ICI Reports for First Time on Exchange-Traded Funds’ Expense Ratios

Washington, DC, May 17, 2017—The average expense ratios of long-term mutual funds declined in 2016, continuing a two-decade downward trend, the Investment Company Institute (ICI) reports in a new research study today. In 2016, investors paid, on average, 39 percent less for equity mutual fund expense ratios than in 1996—reflecting investor interest in lower-cost funds, industry competition, and economies of scale driven by asset growth, ICI says. A fund’s expense ratio is the fund’s total annual expenses expressed as a percentage of its net assets.

For the first time, the report, “Trends in the Expenses and Fees of Funds, 2016,” examines the expense ratios of exchange-traded funds (ETFs). They too show a downward trend, including a 32 percent decline in index equity ETF expense ratios from 2009 to 2016. Data for all figures in the report are accessible here.

Mutual Fund Expense Ratios Have Declined Substantially Since 1996
Percent, 1996–2016

Note: Expense ratios are measured as asset-weighted averages. Data exclude mutual funds available as investment choices in variable annuities and mutual funds that invest primarily in other mutual funds.

Source: Investment Company Institute, Lipper, and Morningstar

“Our research study finds a two-decade downward trajectory for expense ratios of actively managed and index mutual funds in a highly competitive market,” says Sean Collins, ICI’s senior director of industry and financial analysis. “In recent years, economies of scale and intense competition put downward pressure on fund expense ratios. The fund industry continues to meet investor demand for lower-cost investment options, such as through no-load share classes. Funds are adapting to a paradigm shift in the industry’s business model—a growing number of investors are paying their investment professionals for investment advice and assistance directly out of their pockets, rather than paying indirectly for advice through funds.”

The paper shows that the decline in average expense ratios in 2016 coincided with the Department of Labor’s fiduciary rulemaking, and was not caused by the rulemaking (see page 26 of the report).

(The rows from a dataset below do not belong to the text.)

Relaxed structures: HfO2

Films of HfO2 with (001) faces were cut to different thicknesses. Each has the bulk's composition, and bare surfaces. The in-plane lattice was held at the bulk's, and all atoms relaxed.

The (001) surface of HfO2 (P42/mnm), 11.2 Å film, relaxed in PBEsol (Quantum ESPRESSO):
21
Lattice="4.8251 0 0 0 4.8251 0 0 0 22.5946" pbc="T T F"
O 3.811 1.015 6.475
O 1.015 3.811 6.475
Hf 2.413 2.413 6.705
Hf 0 0 7.892
O 1.47 1.47 8.109
O 3.355 3.355 8.109
O 3.884 0.941 9.668
O 0.941 3.884 9.668
Hf 2.413 2.413 9.754
Hf 0 0 11.297
O 1.471 1.471 11.297
O 3.354 3.354 11.297
Hf 2.413 2.413 12.841
O 3.884 0.941 12.926
O 0.941 3.884 12.926
O 1.47 1.47 14.486
O 3.355 3.355 14.486
Hf 0 0 14.702
Hf 2.413 2.413 15.889
O 3.811 1.015 16.119
O 1.015 3.811 16.119
Relaxed structures: Pm-3m RuAl(100) on Cmc21 Ag2GeS3(110)

5 cells of RuAl(100) on 1 of Ag2GeS3(110), with [02-1] along [001]; the film is strained by +2.4% and −3.5% in the plane and +0.9% along its normal. The learned potential PET-MAD placed the film on the substrate, for up to three pairs of terminations. DFT then relaxed up to 6 Å on each side of the interface, with the rest of the substrate held and the rest of the film rigid, and the same atoms of each slab alone.

The interface (16 Ag, 20 Al, 8 Ge, 20 Ru and 24 S atoms), relaxed in r2SCAN+rVV10:
88
Lattice="6.4303 0 0 0 6.8199 0 0 0 48" pbc="T T F"
S 1.047 5.343 6.932
S 3.907 2.997 7.052
Ge 2.972 4.814 7.661
Ag 6.252 3.343 7.863
S 3.999 6.16 8.998
Ag 3.219 1.787 9.184
Ag 0.101 5.963 9.241
S 0.703 1.652 9.481
Ag 3.211 4.986 11.088
Ge 0.177 2.712 11.308
S 4.262 2.639 11.41
S 0.716 4.818 11.401
S 1.06 1.642 13.126
Ge 3.397 1.574 13.24
S 3.93 6.287 13.167
Ag 6.422 6.16 13.466
S 3.93 2.637 15.06
Ag 3.207 5.096 15.247
Ag 6.422 2.433 15.314
S 0.715 4.892 15.502
Ag 3.207 1.369 17.095
Ge 0.181 5.955 17.321
S 0.715 1.242 17.395
S 4.275 5.887 17.435
S 1.06 4.874 19.131
S 3.93 2.7 19.172
Ge 3.397 4.806 19.245
Ag 6.422 2.572 19.471
S 3.93 5.869 21.065
Ag 3.207 1.508 21.252
Ag 6.422 5.666 21.32
S 0.715 1.305 21.507
Ag 3.207 4.602 23.1
Ge 0.181 2.368 23.326
S 4.275 2.3 23.44
S 0.715 4.475 23.4
S 3.989 5.953 25.119
Ge 3.359 1.214 25.225
S 1.048 1.464 25.237
Ag 0.077 5.998 25.348
Ag 2.885 4.489 26.715
S 3.888 2.215 27.09
S 0.522 4.702 27.453
Ag 2.119 1.352 28.723
Ag 6.1 2.718 28.736
Ge 0.918 5.622 29.437
S 4.738 0.163 29.667
S 3.472 4.075 29.734
Ru 0.235 0.754 30.747
Ru 5.351 4.871 30.75
Ru 4.122 2.134 30.753
Ru 1.527 3.572 30.795
Ru 2.876 6.238 30.757
Al 2.195 1.473 32.313
Al 6.016 2.796 32.317
Al 4.789 0.058 32.416
Al 3.431 4.221 32.42
Al 0.893 5.558 32.377
Ru 0.267 0.781 33.82
Ru 4.105 2.139 33.812
Ru 1.519 3.503 33.817
Ru 5.4 4.851 33.825
Ru 2.822 6.248 33.828
Al 4.761 0.097 35.316
Al 2.181 1.472 35.32
Al 6.035 2.814 35.32
Al 3.459 4.184 35.314
Al 0.893 5.55 35.321
Ru 0.25 0.777 36.807
Ru 4.109 2.141 36.807
Ru 1.536 3.505 36.807
Ru 5.395 4.869 36.807
Ru 2.822 6.233 36.807
Al 4.751 0.095 38.269
Al 2.179 1.459 38.269
Al 6.037 2.823 38.269
Al 3.465 4.186 38.269
Al 0.893 5.551 38.269
Ru 0.249 0.778 39.825
Ru 4.107 2.142 39.825
Ru 1.535 3.506 39.825
Ru 5.394 4.87 39.825
Ru 2.821 6.234 39.825
Al 4.751 0.093 41.111
Al 2.179 1.457 41.111
Al 6.037 2.821 41.111
Al 3.465 4.185 41.111
Al 0.893 5.549 41.111

The strained slab of Pm-3m RuAl(100) alone (20 Al and 20 Ru atoms), relaxed in r2SCAN+rVV10:
40
Lattice="6.4303 0 0 0 6.8199 0 0 0 24" pbc="T T F"
Ru 6.399 0.858 6.939
Ru 4.054 1.902 6.939
Ru 1.72 3.359 6.896
Ru 5.421 5.242 6.86
Ru 3.012 6.315 6.902
Al 6.053 2.976 8.282
Al 3.523 4.221 8.334
Al 0.981 5.536 8.291
Al 2.104 1.406 8.394
Al 4.728 0.079 8.555
Ru 0.238 0.811 9.842
Ru 4.113 2.174 9.806
Ru 1.564 3.513 9.801
Ru 5.431 4.878 9.833
Ru 2.795 6.23 9.861
Al 4.748 0.112 11.344
Al 2.188 1.485 11.33
Al 6.05 2.842 11.325
Al 3.478 4.2 11.327
Al 0.894 5.561 11.34
Ru 0.256 0.794 12.813
Ru 4.114 2.158 12.813
Ru 1.542 3.522 12.813
Ru 5.401 4.886 12.813
Ru 2.828 6.25 12.813
Al 4.757 0.111 14.275
Al 2.185 1.475 14.275
Al 6.043 2.839 14.275
Al 3.471 4.203 14.275
Al 0.899 5.567 14.275
Ru 0.255 0.795 15.831
Ru 4.113 2.159 15.831
Ru 1.541 3.523 15.831
Ru 5.399 4.887 15.831
Ru 2.827 6.251 15.831
Al 4.757 0.11 17.116
Al 2.185 1.474 17.116
Al 6.043 2.838 17.116
Al 3.471 4.202 17.116
Al 0.898 5.566 17.116
Relaxed crystal structures

BaRuOsO6 (P-6c2), relaxed in r2SCAN:
{"group": "P-6c2", "cell": {"a": 5.28, "c": 11.212}, "sites": [["Ba", "2b", 0, 0, 0.25], ["Ru", "2c", "1/3", "2/3", 0], ["Os", "2e", "2/3", "1/3", 0], ["O", "12l", 0.3853, 0.0027, 0.0937]]}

Actively Managed and Index Mutual Fund Expense Ratios Continued to Decline

The report shows an overall decline in the average expense ratios of equity, bond, and hybrid mutual funds—a decline that also is present for actively managed and index equity and bond mutual funds. For example, over the two decades of actively managed and index mutual fund expense ratios plotted by the ICI report, the average expense ratio of actively managed equity mutual funds in 2016 was 24 percent less than in 1996 (see chart below).

In 2016, the average expense ratio of actively managed equity mutual funds fell to 0.82 percent, from 0.84 percent in 2015, while the actively managed bond mutual fund average expense ratio fell to 0.58 percent, from 0.60 percent. Over the same time period, the average index equity mutual fund expense ratio fell to 0.09 percent from 0.10 percent, and the average index bond mutual fund expense ratio fell to 0.07 percent from 0.08 percent.

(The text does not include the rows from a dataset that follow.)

Relaxed structures: Ge3Te4

Hydrostatic pressure was applied to Ge3Te4. The atoms and the lattice relaxed at each pressure.

Ge3Te4 (R-3m), relaxed in r2SCAN+rVV10 (VASP):
{"group": "R-3m", "cell": {"a": 4.0, "c": 41.592}, "sites": [["Ge", "3a", 0, 0, 0], ["Ge", "6c", 0, 0, 0.243], ["Te", "6c", 0, 0, 0.1272], ["Te", "6c", 0, 0, 0.3748]]}

Ge3Te4 (R-3m), at 1 GPa, relaxed in r2SCAN+rVV10 (VASP):
{"group": "R-3m", "cell": {"a": 3.979, "c": 40.978}, "sites": [["Ge", "3a", 0, 0, 0], ["Ge", "6c", 0, 0, 0.2424], ["Te", "6c", 0, 0, 0.1285], ["Te", "6c", 0, 0, 0.3754]]}

Ge3Te4 (R-3m), at 1 GPa, relaxed in rev-vdW-DF2 (VASP):
{"group": "R-3m", "cell": {"a": 4.004, "c": 40.809}, "sites": [["Ge", "3a", 0, 0, 0], ["Ge", "6c", 0, 0, 0.2412], ["Te", "6c", 0, 0, 0.1306], ["Te", "6c", 0, 0, 0.3761]]}

Ge3Te4 (R-3m), at 2 GPa, relaxed in r2SCAN+rVV10 (VASP):
{"group": "R-3m", "cell": {"a": 3.958, "c": 40.544}, "sites": [["Ge", "3a", 0, 0, 0], ["Ge", "6c", 0, 0, 0.242], ["Te", "6c", 0, 0, 0.1293], ["Te", "6c", 0, 0, 0.3757]]}

Ge3Te4 (R-3m), at 2 GPa, relaxed in rev-vdW-DF2 (VASP):
{"group": "R-3m", "cell": {"a": 3.981, "c": 40.419}, "sites": [["Ge", "3a", 0, 0, 0], ["Ge", "6c", 0, 0, 0.241], ["Te", "6c", 0, 0, 0.1312], ["Te", "6c", 0, 0, 0.3765]]}

Ge3Te4 (R-3m), at 3 GPa, relaxed in r2SCAN+rVV10 (VASP):
{"group": "R-3m", "cell": {"a": 3.939, "c": 40.162}, "sites": [["Ge", "3a", 0, 0, 0], ["Ge", "6c", 0, 0, 0.2418], ["Te", "6c", 0, 0, 0.13], ["Te", "6c", 0, 0, 0.376]]}

Ge3Te4 (R-3m), at 3 GPa, relaxed in rev-vdW-DF2 (VASP):
{"group": "R-3m", "cell": {"a": 3.959, "c": 40.096}, "sites": [["Ge", "3a", 0, 0, 0], ["Ge", "6c", 0, 0, 0.2409], ["Te", "6c", 0, 0, 0.1318], ["Te", "6c", 0, 0, 0.3767]]}

Ge3Te4 (R-3m), at 4 GPa, relaxed in r2SCAN+rVV10 (VASP):
{"group": "R-3m", "cell": {"a": 3.921, "c": 39.861}, "sites": [["Ge", "3a", 0, 0, 0], ["Ge", "6c", 0, 0, 0.2416], ["Te", "6c", 0, 0, 0.1305], ["Te", "6c", 0, 0, 0.3763]]}

Ge3Te4 (R-3m), at 4 GPa, relaxed in rev-vdW-DF2 (VASP):
{"group": "R-3m", "cell": {"a": 3.939, "c": 39.826}, "sites": [["Ge", "3a", 0, 0, 0], ["Ge", "6c", 0, 0, 0.2408], ["Te", "6c", 0, 0, 0.1322], ["Te", "6c", 0, 0, 0.3769]]}

Relaxed structures: Zn0.6875Cd0.3125Se/Cd0.75Mg0.25Se on CdS0.8125Se0.1875(001)

Each layer is strained to the substrate's lattice, and an alloy is one quasirandom cell.

Bulk Cd0.75Mg0.25Se, strained in its (001) plane (12 Cd, 4 Mg and 16 Se atoms), relaxed in r2SCAN+rVV10:
32
Lattice="8.358 0 0 0 8.358 0 0 0 12.5897" pbc="T T T"
Cd 4.175 0.011 0.757
Cd 8.351 0.011 0.772
Cd 0.002 4.166 0.797
Mg 4.193 4.157 0.762
Se 2.157 4.175 2.316
Se 6.212 4.178 2.328
Se 2.091 0.002 2.363
Se 6.257 0 2.368
Cd 2.112 2.104 3.948
Cd 6.234 2.101 3.948
Cd 2.118 6.252 3.949
Cd 6.231 6.256 3.95
Se 8.352 2.09 5.504
Se 8.352 6.259 5.508
Se 4.175 2.098 5.599
Se 4.178 6.289 5.611
Mg 4.19 0.025 7.099
Mg 4.202 4.19 7.068
Cd 8.349 4.173 7.116
Cd 8.346 8.355 7.108
Se 2.141 0.005 8.626
Se 2.156 4.178 8.606
Se 6.213 0.046 8.667
Se 6.211 4.121 8.655
Cd 2.115 2.099 10.231
Mg 6.267 2.087 10.209
Cd 2.101 6.261 10.213
Cd 6.24 6.258 10.204
Se 8.315 2.094 11.742
Se 4.247 2.137 11.788
Se 4.173 6.212 11.841
Se 8.35 6.262 11.781

A superlattice of the two layers (25 Cd, 5 Mg, 48 Se and 18 Zn atoms), relaxed in r2SCAN:
96
Lattice="8.358 0 0 0 8.358 0 0 0 35.7943" pbc="T T T"
Cd 4.182 0.002 0.706
Zn 4.181 4.188 0.748
Zn 8.355 4.186 0.74
Zn 8.355 8.354 0.691
Se 2.084 4.188 2.094
Se 6.272 4.192 2.111
Se 6.392 8.346 2.147
Se 1.966 8.354 2.129
Zn 2.049 2.093 3.434
Zn 6.305 2.09 3.445
Zn 2.051 6.27 3.455
Zn 6.306 6.268 3.491
Se 4.17 1.984 4.702
Se 0.004 2.103 4.825
Se 4.157 6.37 4.751
Se 0.022 6.259 4.874
Zn 0.014 0.022 6.192
Zn 4.148 0.018 6.182
Zn 0.014 4.161 6.195
Cd 4.135 4.157 6.202
Se 6.26 0.004 7.489
Se 2.082 0.108 7.593
Se 6.377 4.175 7.579
Se 1.954 4.065 7.685
Zn 2.041 2.069 9.124
Cd 6.315 2.065 9.141
Cd 2.039 6.288 9.109
Cd 6.321 6.292 9.126
Se 4.065 2.186 10.529
Se 4.176 6.161 10.638
Se 0.11 2.048 10.682
Se 0.005 6.282 10.788
Cd 4.158 0.027 12.048
Zn 0.016 4.14 12.043
Zn 4.158 4.145 12.025
Zn 0.021 0.011 12.104
Se 6.264 4.148 13.366
Se 2.091 4.165 13.41
Se 1.999 0.002 13.55
Se 6.359 0.016 13.501
Zn 2.081 2.122 14.813
Zn 6.281 2.12 14.797
Zn 2.08 6.227 14.796
Zn 6.278 6.229 14.754
Se 8.355 2.12 16.141
Se 4.186 2.15 16.126
Se 4.19 6.199 16.1
Se 8.346 6.234 16.115
Mg 4.184 4.182 17.689
Cd -0.001 8.349 17.7
Cd 4.181 8.346 17.656
Cd 0 4.185 17.776
Se 2.174 4.187 19.264
Se 6.188 4.184 19.265
Se 2.107 8.349 19.289
Se 6.253 8.353 19.288
Cd 2.127 2.097 20.878
Cd 6.229 2.096 20.879
Cd 2.129 6.26 20.902
Cd 6.23 6.262 20.891
Se 8.357 2.094 22.431
Se 4.18 2.094 22.545
Se 8.352 6.262 22.451
Se 4.187 6.275 22.565
Mg 4.195 0.013 24.03
Cd 8.347 0.006 24.049
Mg 4.198 4.178 24.026
Cd 8.347 4.171 24.06
Se 2.154 0.007 25.559
Se 6.208 0.057 25.607
Se 6.208 4.12 25.607
Se 2.155 4.179 25.556
Cd 2.125 2.094 27.178
Mg 6.251 2.088 27.163
Cd 2.118 6.272 27.161
Cd 6.237 6.269 27.15
Se 8.312 2.081 28.671
Se 8.356 6.287 28.717
Se 4.247 2.14 28.759
Se 4.18 6.224 28.811
Cd 4.185 0.019 30.34
Cd 8.356 0.02 30.325
Cd -0.001 4.17 30.289
Mg 4.187 4.165 30.321
Se 2.128 4.173 31.837
Se 6.236 4.18 31.848
Se 2.084 0.012 31.944
Se 6.279 0.008 31.954
Cd 2.059 2.135 33.515
Cd 6.297 2.135 33.513
Cd 2.063 6.23 33.497
Cd 6.295 6.232 33.507
Se 4.18 2.224 35.084
Se 4.177 6.146 35.072
Se 8.355 2.108 35.173
Se 0.002 6.253 35.156
Relaxed structures: Ba2Y2O5

In Ba2Y2O5, every Y atom was replaced by Al, Sc, La or Er. Each began in the structure of Ba2Y2O5, and the atoms and the lattice relaxed within its symmetry.

Ba2Y2O5 (C2/m), relaxed in PBEsol:
{"group": "C2/m", "cell": {"a": 12.244, "b": 4.251, "c": 7.039, "beta": 123.64}, "sites": [["Ba", "4i", 0.1302, 0.5, 0.9805], ["O", "2a", 0, 0, 0], ["O", "4i", 0.1132, 0, 0.7271], ["O", "4i", 0.1561, 0.5, 0.3787], ["Y", "4i", 0.1122, 0, 0.413]]}

Ba2Sc2O5 (C2/m), relaxed in PBEsol:
{"group": "C2/m", "cell": {"a": 11.684, "b": 4.195, "c": 6.229, "beta": 107.81}, "sites": [["Ba", "4i", 0.1069, 0.5, 0.3274], ["O", "2a", 0, 0, 0], ["O", "4i", 0.1528, 0, 0.5792], ["O", "4i", 0.1685, 0.5, 0.9446], ["Sc", "4i", 0.1511, 0, 0.8887]]}

Ba2Sc2O5 (C2/m), relaxed in HSE06:
{"group": "C2/m", "cell": {"a": 11.788, "b": 4.194, "c": 6.303, "beta": 107.12}, "sites": [["Ba", "4i", 0.108, 0.5, 0.3287], ["O", "2a", 0, 0, 0], ["O", "4i", 0.1516, 0, 0.5827], ["O", "4i", 0.1702, 0.5, 0.9483], ["Sc", "4i", 0.1511, 0, 0.8896]]}

Ba2La2O5 (C2/m), relaxed in r2SCAN:
{"group": "C2/m", "cell": {"a": 13.09, "b": 4.401, "c": 7.467, "beta": 124.56}, "sites": [["Ba", "4i", 0.1313, 0.5, 0.9889], ["La", "4i", 0.1087, 0, 0.4087], ["O", "2a", 0, 0, 0], ["O", "4i", 0.1217, 0, 0.7421], ["O", "4i", 0.1573, 0.5, 0.3648]]}

Ba2La2O5 (C2/m), relaxed in HSE06:
{"group": "C2/m", "cell": {"a": 13.047, "b": 4.384, "c": 7.467, "beta": 124.56}, "sites": [["Ba", "4i", 0.1318, 0.5, 0.9913], ["La", "4i", 0.1084, 0, 0.4086], ["O", "2a", 0, 0, 0], ["O", "4i", 0.1212, 0, 0.741], ["O", "4i", 0.1573, 0.5, 0.3646]]}

Ba2Er2O5 (C2/m), spin-polarized, relaxed in HSE06:
{"group": "C2/m", "cell": {"a": 12.283, "b": 4.27, "c": 7.062, "beta": 123.69}, "sites": [["Ba", "4i", 0.1296, 0.5, 0.9797], ["Er", "4i", 0.1125, 0, 0.4142], ["O", "2a", 0, 0, 0], ["O", "4i", 0.1131, 0, 0.7259], ["O", "4i", 0.1564, 0.5, 0.3818]]}

Ba2La2O5 (C2/m), held on the lattice of Ba2Y2O5, relaxed in PBEsol:
{"group": "C2/m", "cell": {"a": 12.244, "b": 4.251, "c": 7.039, "beta": 123.64}, "sites": [["Ba", "4i", 0.1299, 0.5, 0.976], ["La", "4i", 0.1086, 0, 0.4049], ["O", "2a", 0, 0, 0], ["O", "4i", 0.1249, 0, 0.7471], ["O", "4i", 0.1576, 0.5, 0.3588]]}

Ba2La2O5 (C2/m), held on the lattice of Ba2Y2O5, relaxed in r2SCAN:
{"group": "C2/m", "cell": {"a": 12.347, "b": 4.299, "c": 7.083, "beta": 123.72}, "sites": [["Ba", "4i", 0.1297, 0.5, 0.9754], ["La", "4i", 0.109, 0, 0.4054], ["O", "2a", 0, 0, 0], ["O", "4i", 0.1247, 0, 0.7471], ["O", "4i", 0.1563, 0.5, 0.3602]]}

Ba2La2O5 (C2/m), held on the lattice of Ba2Y2O5, relaxed in HSE06:
{"group": "C2/m", "cell": {"a": 12.328, "b": 4.278, "c": 7.089, "beta": 123.8}, "sites": [["Ba", "4i", 0.1301, 0.5, 0.9777], ["La", "4i", 0.1087, 0, 0.4055], ["O", "2a", 0, 0, 0], ["O", "4i", 0.1241, 0, 0.7463], ["O", "4i", 0.1565, 0.5, 0.3601]]}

Expense Ratios of Actively Managed and Index Mutual Funds
Percent, 1996–2016

Note: Expense ratios are measured as asset-weighted averages. Data exclude mutual funds available as investment choices in variable annuities and mutual funds that invest primarily in other mutual funds.

Sources: Investment Company Institute, Lipper, and Morningstar

Investors in target date mutual funds, which usually invest through a fund-of-funds structure, paid an average expense ratio of 0.51 percent in 2016, compared with 0.67 percent in 2008 (Figure 10 in the report).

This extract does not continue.